Exercise directions — Give the whole listing again, exactly as written.

(Beginning of Collected material)

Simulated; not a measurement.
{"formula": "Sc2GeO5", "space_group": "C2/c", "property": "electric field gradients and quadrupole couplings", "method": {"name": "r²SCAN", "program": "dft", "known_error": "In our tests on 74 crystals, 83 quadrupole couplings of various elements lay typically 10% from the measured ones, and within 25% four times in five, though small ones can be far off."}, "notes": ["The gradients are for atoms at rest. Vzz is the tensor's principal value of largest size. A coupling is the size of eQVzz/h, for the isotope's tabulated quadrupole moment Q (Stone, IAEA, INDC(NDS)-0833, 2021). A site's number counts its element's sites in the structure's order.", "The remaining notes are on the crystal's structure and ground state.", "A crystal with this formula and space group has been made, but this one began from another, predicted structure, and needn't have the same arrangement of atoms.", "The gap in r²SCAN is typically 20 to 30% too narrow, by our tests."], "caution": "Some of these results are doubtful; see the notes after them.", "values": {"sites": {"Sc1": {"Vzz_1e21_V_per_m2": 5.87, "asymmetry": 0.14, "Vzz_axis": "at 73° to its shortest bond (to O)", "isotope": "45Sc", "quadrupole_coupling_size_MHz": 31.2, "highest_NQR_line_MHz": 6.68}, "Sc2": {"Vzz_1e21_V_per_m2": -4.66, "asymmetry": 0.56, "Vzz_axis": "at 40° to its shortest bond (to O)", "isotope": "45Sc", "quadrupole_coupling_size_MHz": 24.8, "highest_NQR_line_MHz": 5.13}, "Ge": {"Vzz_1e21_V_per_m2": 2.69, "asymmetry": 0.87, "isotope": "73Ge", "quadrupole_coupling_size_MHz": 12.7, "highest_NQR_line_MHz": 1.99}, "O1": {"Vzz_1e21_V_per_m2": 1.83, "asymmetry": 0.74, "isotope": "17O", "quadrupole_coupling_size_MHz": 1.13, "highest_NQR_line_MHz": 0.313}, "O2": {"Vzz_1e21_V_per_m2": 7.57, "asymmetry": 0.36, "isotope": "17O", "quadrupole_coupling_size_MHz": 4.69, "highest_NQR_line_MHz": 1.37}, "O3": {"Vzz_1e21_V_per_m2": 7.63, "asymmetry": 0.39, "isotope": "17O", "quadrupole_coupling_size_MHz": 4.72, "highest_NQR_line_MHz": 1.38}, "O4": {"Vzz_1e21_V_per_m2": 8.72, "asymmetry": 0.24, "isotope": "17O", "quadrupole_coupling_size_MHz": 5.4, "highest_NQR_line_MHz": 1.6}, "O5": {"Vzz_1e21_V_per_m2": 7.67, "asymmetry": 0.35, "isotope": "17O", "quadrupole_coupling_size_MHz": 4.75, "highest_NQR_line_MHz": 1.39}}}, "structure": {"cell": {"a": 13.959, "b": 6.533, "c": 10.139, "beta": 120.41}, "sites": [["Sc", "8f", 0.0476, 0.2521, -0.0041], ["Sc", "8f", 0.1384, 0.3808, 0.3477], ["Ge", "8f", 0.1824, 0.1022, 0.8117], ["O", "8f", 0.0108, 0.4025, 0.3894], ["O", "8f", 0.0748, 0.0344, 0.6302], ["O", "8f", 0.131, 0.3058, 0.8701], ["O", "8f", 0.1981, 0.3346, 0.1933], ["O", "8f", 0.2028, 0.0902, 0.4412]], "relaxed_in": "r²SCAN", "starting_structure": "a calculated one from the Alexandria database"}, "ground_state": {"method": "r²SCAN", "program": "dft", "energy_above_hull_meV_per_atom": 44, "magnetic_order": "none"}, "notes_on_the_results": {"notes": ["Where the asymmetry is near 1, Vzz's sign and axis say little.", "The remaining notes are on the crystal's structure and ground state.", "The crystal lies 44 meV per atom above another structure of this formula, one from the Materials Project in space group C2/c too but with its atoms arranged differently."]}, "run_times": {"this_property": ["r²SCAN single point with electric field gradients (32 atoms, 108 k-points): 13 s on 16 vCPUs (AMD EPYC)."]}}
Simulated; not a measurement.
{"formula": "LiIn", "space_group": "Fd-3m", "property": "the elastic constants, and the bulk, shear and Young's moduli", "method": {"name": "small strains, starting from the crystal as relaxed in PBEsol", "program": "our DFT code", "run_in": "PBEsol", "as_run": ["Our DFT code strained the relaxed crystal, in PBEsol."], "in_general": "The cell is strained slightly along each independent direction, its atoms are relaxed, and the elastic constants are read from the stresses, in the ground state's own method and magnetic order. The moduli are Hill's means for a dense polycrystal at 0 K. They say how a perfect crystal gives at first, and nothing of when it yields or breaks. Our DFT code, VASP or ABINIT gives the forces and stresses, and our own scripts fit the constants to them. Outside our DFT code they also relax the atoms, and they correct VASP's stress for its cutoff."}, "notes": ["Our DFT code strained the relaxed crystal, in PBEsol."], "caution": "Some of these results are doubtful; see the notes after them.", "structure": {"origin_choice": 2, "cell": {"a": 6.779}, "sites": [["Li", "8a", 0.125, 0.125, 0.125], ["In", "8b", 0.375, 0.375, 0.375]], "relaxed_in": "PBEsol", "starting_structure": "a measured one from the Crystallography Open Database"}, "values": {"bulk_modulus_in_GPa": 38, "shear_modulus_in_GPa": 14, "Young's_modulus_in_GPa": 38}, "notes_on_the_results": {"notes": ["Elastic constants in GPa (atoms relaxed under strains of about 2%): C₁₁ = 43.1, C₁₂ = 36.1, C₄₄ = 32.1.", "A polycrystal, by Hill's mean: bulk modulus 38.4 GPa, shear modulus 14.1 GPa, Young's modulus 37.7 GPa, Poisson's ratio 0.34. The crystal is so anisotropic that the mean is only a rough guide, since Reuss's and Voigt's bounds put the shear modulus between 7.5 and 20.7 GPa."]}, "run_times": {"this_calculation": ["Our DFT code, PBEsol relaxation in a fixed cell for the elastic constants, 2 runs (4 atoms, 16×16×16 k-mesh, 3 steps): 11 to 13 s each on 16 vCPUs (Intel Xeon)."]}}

(End of Collected material)

Output below —
Simulated; not a measurement.
{"formula": "Sc2GeO5", "space_group": "C2/c", "property": "electric field gradients and quadrupole couplings", "method": {"name": "r²SCAN", "program": "dft", "known_error": "In our tests on 74 crystals, 83 quadrupole couplings of various elements lay typically 10% from the measured ones, and within 25% four times in five, though small ones can be far off."}, "notes": ["The gradients are for atoms at rest. Vzz is the tensor's principal value of largest size. A coupling is the size of eQVzz/h, for the isotope's tabulated quadrupole moment Q (Stone, IAEA, INDC(NDS)-0833, 2021). A site's number counts its element's sites in the structure's order.", "The remaining notes are on the crystal's structure and ground state.", "A crystal with this formula and space group has been made, but this one began from another, predicted structure, and needn't have the same arrangement of atoms.", "The gap in r²SCAN is typically 20 to 30% too narrow, by our tests."], "caution": "Some of these results are doubtful; see the notes after them.", "values": {"sites": {"Sc1": {"Vzz_1e21_V_per_m2": 5.87, "asymmetry": 0.14, "Vzz_axis": "at 73° to its shortest bond (to O)", "isotope": "45Sc", "quadrupole_coupling_size_MHz": 31.2, "highest_NQR_line_MHz": 6.68}, "Sc2": {"Vzz_1e21_V_per_m2": -4.66, "asymmetry": 0.56, "Vzz_axis": "at 40° to its shortest bond (to O)", "isotope": "45Sc", "quadrupole_coupling_size_MHz": 24.8, "highest_NQR_line_MHz": 5.13}, "Ge": {"Vzz_1e21_V_per_m2": 2.69, "asymmetry": 0.87, "isotope": "73Ge", "quadrupole_coupling_size_MHz": 12.7, "highest_NQR_line_MHz": 1.99}, "O1": {"Vzz_1e21_V_per_m2": 1.83, "asymmetry": 0.74, "isotope": "17O", "quadrupole_coupling_size_MHz": 1.13, "highest_NQR_line_MHz": 0.313}, "O2": {"Vzz_1e21_V_per_m2": 7.57, "asymmetry": 0.36, "isotope": "17O", "quadrupole_coupling_size_MHz": 4.69, "highest_NQR_line_MHz": 1.37}, "O3": {"Vzz_1e21_V_per_m2": 7.63, "asymmetry": 0.39, "isotope": "17O", "quadrupole_coupling_size_MHz": 4.72, "highest_NQR_line_MHz": 1.38}, "O4": {"Vzz_1e21_V_per_m2": 8.72, "asymmetry": 0.24, "isotope": "17O", "quadrupole_coupling_size_MHz": 5.4, "highest_NQR_line_MHz": 1.6}, "O5": {"Vzz_1e21_V_per_m2": 7.67, "asymmetry": 0.35, "isotope": "17O", "quadrupole_coupling_size_MHz": 4.75, "highest_NQR_line_MHz": 1.39}}}, "structure": {"cell": {"a": 13.959, "b": 6.533, "c": 10.139, "beta": 120.41}, "sites": [["Sc", "8f", 0.0476, 0.2521, -0.0041], ["Sc", "8f", 0.1384, 0.3808, 0.3477], ["Ge", "8f", 0.1824, 0.1022, 0.8117], ["O", "8f", 0.0108, 0.4025, 0.3894], ["O", "8f", 0.0748, 0.0344, 0.6302], ["O", "8f", 0.131, 0.3058, 0.8701], ["O", "8f", 0.1981, 0.3346, 0.1933], ["O", "8f", 0.2028, 0.0902, 0.4412]], "relaxed_in": "r²SCAN", "starting_structure": "a calculated one from the Alexandria database"}, "ground_state": {"method": "r²SCAN", "program": "dft", "energy_above_hull_meV_per_atom": 44, "magnetic_order": "none"}, "notes_on_the_results": {"notes": ["Where the asymmetry is near 1, Vzz's sign and axis say little.", "The remaining notes are on the crystal's structure and ground state.", "The crystal lies 44 meV per atom above another structure of this formula, one from the Materials Project in space group C2/c too but with its atoms arranged differently."]}, "run_times": {"this_property": ["r²SCAN single point with electric field gradients (32 atoms, 108 k-points): 13 s on 16 vCPUs (AMD EPYC)."]}}
Simulated; not a measurement.
{"formula": "LiIn", "space_group": "Fd-3m", "property": "the elastic constants, and the bulk, shear and Young's moduli", "method": {"name": "small strains, starting from the crystal as relaxed in PBEsol", "program": "our DFT code", "run_in": "PBEsol", "as_run": ["Our DFT code strained the relaxed crystal, in PBEsol."], "in_general": "The cell is strained slightly along each independent direction, its atoms are relaxed, and the elastic constants are read from the stresses, in the ground state's own method and magnetic order. The moduli are Hill's means for a dense polycrystal at 0 K. They say how a perfect crystal gives at first, and nothing of when it yields or breaks. Our DFT code, VASP or ABINIT gives the forces and stresses, and our own scripts fit the constants to them. Outside our DFT code they also relax the atoms, and they correct VASP's stress for its cutoff."}, "notes": ["Our DFT code strained the relaxed crystal, in PBEsol."], "caution": "Some of these results are doubtful; see the notes after them.", "structure": {"origin_choice": 2, "cell": {"a": 6.779}, "sites": [["Li", "8a", 0.125, 0.125, 0.125], ["In", "8b", 0.375, 0.375, 0.375]], "relaxed_in": "PBEsol", "starting_structure": "a measured one from the Crystallography Open Database"}, "values": {"bulk_modulus_in_GPa": 38, "shear_modulus_in_GPa": 14, "Young's_modulus_in_GPa": 38}, "notes_on_the_results": {"notes": ["Elastic constants in GPa (atoms relaxed under strains of about 2%): C₁₁ = 43.1, C₁₂ = 36.1, C₄₄ = 32.1.", "A polycrystal, by Hill's mean: bulk modulus 38.4 GPa, shear modulus 14.1 GPa, Young's modulus 37.7 GPa, Poisson's ratio 0.34. The crystal is so anisotropic that the mean is only a rough guide, since Reuss's and Voigt's bounds put the shear modulus between 7.5 and 20.7 GPa."]}, "run_times": {"this_calculation": ["Our DFT code, PBEsol relaxation in a fixed cell for the elastic constants, 2 runs (4 atoms, 16×16×16 k-mesh, 3 steps): 11 to 13 s each on 16 vCPUs (Intel Xeon)."]}}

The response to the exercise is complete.